• **TEXT**:
Destination BigQuery - wrong behavior after upgrade

animer3009 commented 1 year ago

Connector Name

destination-bigquery

Connector Version

2.0.3

What step the error happened?

During the sync

Revelant information

We used Airbyte 0.50.6 with several sources and one destination bigquery 1.6.0 ...

After upgraded to Airbyte 0.50.26 with destination bigquery 2.0.3 ...

We noticed that logics are changed for destination. It started moving existing objects data to airbyte_internal schema. That is ok! For the beginning it was scary, but after realising that it keeps old objects and moves data from old to new structure we were happy. Just there is some issue: We request raw data as usual. But at the same time, destination BigQuery started object normalization in the old schema. So we have an old schema now with old objects (old data as well) and with new normalized objects (including new data). Same time we have raw data in the new airbyte_internal schema.

So we do not request normalization and it anyway creates it...

• **TASK INSTRUCTIONS**: List each different version number that appears in the issue about Destination BigQuery, along with the software it belongs to.

• **DATA SEGMENT**:

RPBE + transition-state theory with a kT/h prefactor run on O3≡Si• dangling bond near the SiO2/Si0.75Ge0.25(110) interface, with the Si0.75Ge0.25 pseudomorphically strained to Si, 4.3 Å into the amorphous SiO2 from interface 2, total charge 0, reaction: Si• + NH3 → Si-NH2 + H (remark: one path at one site in one model; the bonds that change differ from those named; an end point may not be fully relaxed; the products have a lower arrangement; not checked against measurements) finished: log10 of the backward rate constant in s⁻¹, including ZPE correction, at 125 °C = 10.7, log10 of the backward rate constant in s⁻¹, including ZPE correction, at 400 °C = 11.8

• **EXERCISE SOLUTION**:
- 2.0.3: destination bigquery
- 0.50.6: Airbyte
- 1.6.0: destination bigquery
- 0.50.26: Airbyte